▶ _Reading text_:
──────

At Vogue we have always celebrated creativity. Creativity is at the heart of innovation, and many of the problems the world is facing will require that magic ingredient in order to be resolved. With this magazine I would like to think we offer hope and highlight some possible solutions.
I also believe in inclusivity, but by that I mean being inclusive of everyone rather than just one side of an argument. I think of life as a see-saw. See-saws are not fun if they are crashing to the ground on either side. I suggest that realistic balance, celebrating success and generally looking for the good is the role of Vogue.
When I got this job the era of digital disruption was well underway and I had cause to consider Vogue’s purpose. Why, in an age of usergenerated content on social media channels and free digital imagery and journalism, did our readers – indeed the world – need Vogue?
I came to the conclusion that Vogue’s role was to document the fashion Zeitgeist, our popular culture and, primarily, the women of our times through the prism of the visions of our most talented and creative designers. And in creating that imagery we were creating pictures to help tell the story of who we are – pictures that people will hang on their walls in the years to come.

──────

▶ _Exercise directions_: List the three things that, in the text about Vogue's purpose, the writer concluded it was "Vogue’s role" to document.

▶ _Record extracts_:
──────

{"compound": "SiCP2", "space_group": "No. 31", "method": "PET-OMat-S (machine-learned potential)", "volume per atom [Å³/atom]": 15.1}
{"compound": "21R-SiC", "system": "+4.5% [1-100]/[0001] shear strain", "method": "HSE", "calculated minimum direct band gap [eV]": 3.833, "experimental value": "unstrained SiC (cubic, F-43m): smallest direct gap = 6.0 eV (300 K)"}
{"compound": "CsKUBr6", "space_group": "No. 216", "system": "+1% biaxial strain parallel to (111)", "method": "SevenNet-l3i5 (machine-learned potential)", "E(ε) − E(0) [meV/atom]": 0.388, "avg. in-plane stress (+ = tension) [GPa]": 0.163}
{"compound": "MgCdB4", "space_group": "Fmmm", "method": "r2SCAN-L", "remark": "doubtful: it includes the strain energy of another functional's geometry", "enthalpy of formation [eV/atom]": 0.17}
{"compound": "In4GaN4Sb", "space_group": "No. 160", "method": "r2SCAN+rVV10", "ρ [g/cm^3]": 6.668, "mean nearest-neighbor separation [Å]": 2.161, "unit-cell parameter a [Å]": 3.397, "unit-cell edge length c [Å]": 52.83, "⟨d_NN⟩ (Ga site, 4-fold coordination) [Å]": 2.012}
{"compound": "Rh5Cu4", "space_group": "No. 139", "method": "MACE-MPA-0 (machine-learned potential)", "isotropic shear modulus μ (Hill approximation) [GPa]": 67.42, "Hill Young's modulus E_H [GPa]": 180.0, "elastic constant C11 [GPa]": 282.8, "elastic constant C12 [GPa]": 110.8, "elastic constant C13 [GPa]": 154.0, "elastic constant C33 [GPa]": 233.7}
{"compound": "C4Cl6", "space_group": "No. 12", "method": "HSE06+D3", "electron band mass [mₑ]": 1.80}
{"compound": "MoInF6", "space_group": "No. 225", "method": "GGA-PBEsol", "largest atomic spin magnetic moment [Bohr magnetons]": 2.548}
{"compound": "Co4Mo3", "space_group": "I4/mmm", "method": "r²SCAN", "ρ [g/cm^3]": 9.908, "mean nearest-neighbor separation [Å]": 2.489, "unit-cell parameter a [Å]": 3.056, "unit-cell edge length c [Å]": 18.79, "⟨d_NN⟩ (Co site, 8-fold coordination) [Å]": 2.519}
{"compound": "Zr2GeC MAX phase", "method": "HSE", "volume per atom [Å³/atom]": 16.4}
{"compound": "RbN3", "space_group": "No. 166", "method": "HSE", "remark": "doubtful", "m_h* (harmonic average over directions) [mₑ]": 2.179}
{"compound": "3R-MoSe2", "space_group": "R3m", "system": "-1% uniaxial strain along [0001]", "method": "PET-OMat-S+D3(BJ) (machine-learned potential)", "E(ε) − E(0) [meV/atom]": 0.344, "σ_uniaxial (tensile > 0) [GPa]": -0.566}
{"compound": "MgHgZnS3", "space_group": "No. 44", "method": "HSE", "volume per atom [Å³/atom]": 22.8}
{"compound": "YScAu2Cd2", "space_group": "No. 123", "method": "HSE", "calculated bandgap [eV]": 0.00}
{"compound": "Ca6SnSiO2", "space_group": "P4/mmm", "system": "-1.2% biaxial strain in the (110) plane", "method": "HSE", "calculated minimum direct band gap [eV]": 0.313}
{"compound": "chalcopyrite AgGaTe2", "system": "-1% uniaxial strain parallel to [110]", "method": "GGA-PBEsol", "remark": "doubtful: the gap is so narrow that the bands may be inverted", "electron band mass [mₑ]": 0.04}
{"compound": "Pd4CuIn", "space_group": "F-43m", "method": "MACE-MPA-0 (machine-learned potential)", "volume per atom [Å³/atom]": 17.0}
{"compound": "B6PBi3Sb2", "space_group": "No. 156", "system": "+2.4% [1-100] uniaxial strain, lateral dimensions fixed", "method": "HSE", "calculated bandgap [eV]": 0.39}
{"compound": "LaY3Ag2", "space_group": "No. 123", "method": "HSE", "enthalpy of formation [eV/atom]": -0.21}
{"compound": "CAl4Cl6O", "space_group": "R3m", "system": "at 1 GPa", "method": "DD-r2SCANH", "calculated bandgap [eV]": 4.49}
{"compound": "Ca2SrAl2As4", "space_group": "C2/m", "method": "GGA-PBEsol", "⟨d_NN⟩ (Ca site, 14-fold coordination) [Å]": 3.478}
{"compound": "Mg3HgN2O", "space_group": "No. 123", "method": "r²SCAN", "ρ [g/cm^3]": 6.358, "mean nearest-neighbor separation [Å]": 2.076, "unit-cell parameter a [Å]": 3.096, "unit-cell edge length c [Å]": 8.651}
{"compound": "ordered Bi2S0.5Se0.5Te2", "space_group": "No. 160", "system": "+2% uniaxial strain parallel to [11-20]", "method": "LDA", "calculated bandgap [eV]": 0.15}
{"compound": "MoV2C", "space_group": "No. 63", "method": "GGA-PBEsol", "DOS near E_F (about ±0.2 eV) [states/eV per atom]": 0.515}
Simulation summary

Au4V3Nb (I4/mmm) / DFT (LDA) / density of electronic states g(E) within roughly 0.4 eV on either side of the Fermi level 1.278 states/eV per atom
InAlGa2N2As2 (Pm) / vdW-DF-cx / density of electronic states g(E) within roughly 0.4 eV on either side of the Fermi level 0.036 states/eV per atom
TaTiN2 (P-62m) / DFT-HSE06 / density of electronic states g(E) within roughly 0.4 eV on either side of the Fermi level 0.486 states/eV per atom
ZrHf2Sc9 (Immm) / DFT-HSE06 / density of electronic states g(E) within roughly 0.4 eV on either side of the Fermi level 1.246 states/eV per atom
Cd3Co2FeRh3Sc3 (Imm2) / DFT-PBEsol / density of electronic states g(E) within roughly 0.4 eV on either side of the Fermi level 0.898 states/eV per atom / degree of spin polarisation around EF -45.42 % / highest zone-center phonon frequency of the computed cell 243.2 cm-1 / maximum local spin moment 2.543 Bohr magnetons / excess enthalpy over a mechanical mixture of F-43m ScRhFeCd and F-43m ScRhCoCd -8.515 meV atom⁻¹
TaNbMoMn (Imm2) / DFT-r2SCAN / density of electronic states g(E) within roughly 0.4 eV on either side of the Fermi level 0.648 states/eV per atom
Zn4Au5Ag (C2/m) / optB88-vdW / density of electronic states g(E) within roughly 0.4 eV on either side of the Fermi level 0.251 states/eV per atom
Pd6ZrHf2Mg3 (Immm) / DFT-HSE06 / density of electronic states g(E) within roughly 0.4 eV on either side of the Fermi level 0.488 states/eV per atom
Al2Mn4ScLaMg2 (C222) / DFT-r2SCAN / density of electronic states g(E) within roughly 0.4 eV on either side of the Fermi level 0.701 states/eV per atom / degree of spin polarisation around EF -25.56 % / maximum local spin moment 2.214 Bohr magnetons
NiCu (Pmmn) / r2SCAN+rVV10 / density of electronic states g(E) within roughly 0.4 eV on either side of the Fermi level 0.898 states/eV per atom / degree of spin polarisation around EF -61.55 % / maximum local spin moment 0.573 Bohr magnetons
Ga4InMgS8 (F-43m) / MS-PBEl / density of electronic states g(E) within roughly 0.4 eV on either side of the Fermi level 0.194 states/eV per atom
Ga2B4As3N3 (P3m1) / DFT-HSE06 / density of electronic states g(E) within roughly 0.4 eV on either side of the Fermi level 0.109 states/eV per atom
V2TiReS8 (Pmm2) / LAK / density of electronic states g(E) within roughly 0.4 eV on either side of the Fermi level 0.174 states/eV per atom / degree of spin polarisation around EF 52.75 % / maximum local spin moment 0.946 Bohr magnetons
Nb3TiB4 (Cm) / DFT-r2SCAN / density of electronic states g(E) within roughly 0.4 eV on either side of the Fermi level 0.272 states/eV per atom / highest zone-center phonon frequency of the computed cell 657.9 cm-1 / excess enthalpy over a mechanical mixture of Cmcm NbB and Cmcm TiB -14.20 meV atom⁻¹
Pt3MgS8 (R-3m) / r2SCAN+D3(BJ) / density of electronic states g(E) within roughly 0.4 eV on either side of the Fermi level 0.400 states/eV per atom
Zr3HfSeTe7 (Pm) / DFT (LDA) / density of electronic states g(E) within roughly 0.4 eV on either side of the Fermi level 0.305 states/eV per atom
Zn2NiPd3 (P4/mmm) / DFT-PBEsol / density of electronic states g(E) within roughly 0.4 eV on either side of the Fermi level 0.743 states/eV per atom / degree of spin polarisation around EF -42.85 % / highest zone-center phonon frequency of the computed cell 239.3 cm-1 / maximum local spin moment 0.569 Bohr magnetons
Ni6Zr2HfMg3 (Immm) / r2SCAN+rVV10 / density of electronic states g(E) within roughly 0.4 eV on either side of the Fermi level 0.691 states/eV per atom / excess enthalpy over a mechanical mixture of Fm-3m MgZrNi2 and Fm-3m MgHfNi2 0.549 meV atom⁻¹
TiHf5S6 (P-62m) / mBEEF / density of electronic states g(E) within roughly 0.4 eV on either side of the Fermi level 0.128 states/eV per atom / excess enthalpy over a mechanical mixture of P-6m2 TiS and P-6m2 HfS 2.813 meV atom⁻¹
Ga2Ni3Fe3 (Fmmm) / DFT (LDA) / density of electronic states g(E) within roughly 0.4 eV on either side of the Fermi level 1.036 states/eV per atom / degree of spin polarisation around EF -59.04 % / maximum local spin moment 2.473 Bohr magnetons
Ag2LaSi2 (Fmmm) / DFT-HSE06 / density of electronic states g(E) within roughly 0.4 eV on either side of the Fermi level 0.217 states/eV per atom
Ga2AlMo3Sb3 (Fmm2) / DFT (LDA) / density of electronic states g(E) within roughly 0.4 eV on either side of the Fermi level 0.245 states/eV per atom
ScMn2Si2 (I4/mmm) / DFT-r2SCAN / density of electronic states g(E) within roughly 0.4 eV on either side of the Fermi level 0.532 states/eV per atom / degree of spin polarisation around EF -17.47 % / maximum local spin moment 2.434 Bohr magnetons
Sn4HgCd3S4 (Cm) / DFT-PBEsol (remark: doubtful: the cells may differ in a second way, such as a distortion that only some of them made, so their differences needn't come from the stated change) / density of electronic states g(E) within roughly 0.4 eV on either side of the Fermi level 0.233 states/eV per atom
Sc6Bi2SbS3 (C2/m) / LDA (VWN) / density of electronic states g(E) within roughly 0.4 eV on either side of the Fermi level 0.521 states/eV per atom
Co2RhTi (P4/mmm) / DFT-PBEsol / density of electronic states g(E) within roughly 0.4 eV on either side of the Fermi level 1.283 states/eV per atom
Mo3Si4C7 (R3m) / DFT-HSE06 / density of electronic states g(E) within roughly 0.4 eV on either side of the Fermi level 0.251 states/eV per atom
YNiAl2 (P4/mmm) / WC / density of electronic states g(E) within roughly 0.4 eV on either side of the Fermi level 0.655 states/eV per atom
Ga3InPSb3 (R3m) / DFT (LDA) / density of electronic states g(E) within roughly 0.4 eV on either side of the Fermi level 0.061 states/eV per atom
Mo2ReS5Te (Cm) / HSE06+D3(BJ) / density of electronic states g(E) within roughly 0.4 eV on either side of the Fermi level 0.341 states/eV per atom / highest zone-center phonon frequency of the computed cell 437.2 cm-1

──────

▶ _Exercise output_:
- the fashion Zeitgeist
- our popular culture
- the women of our times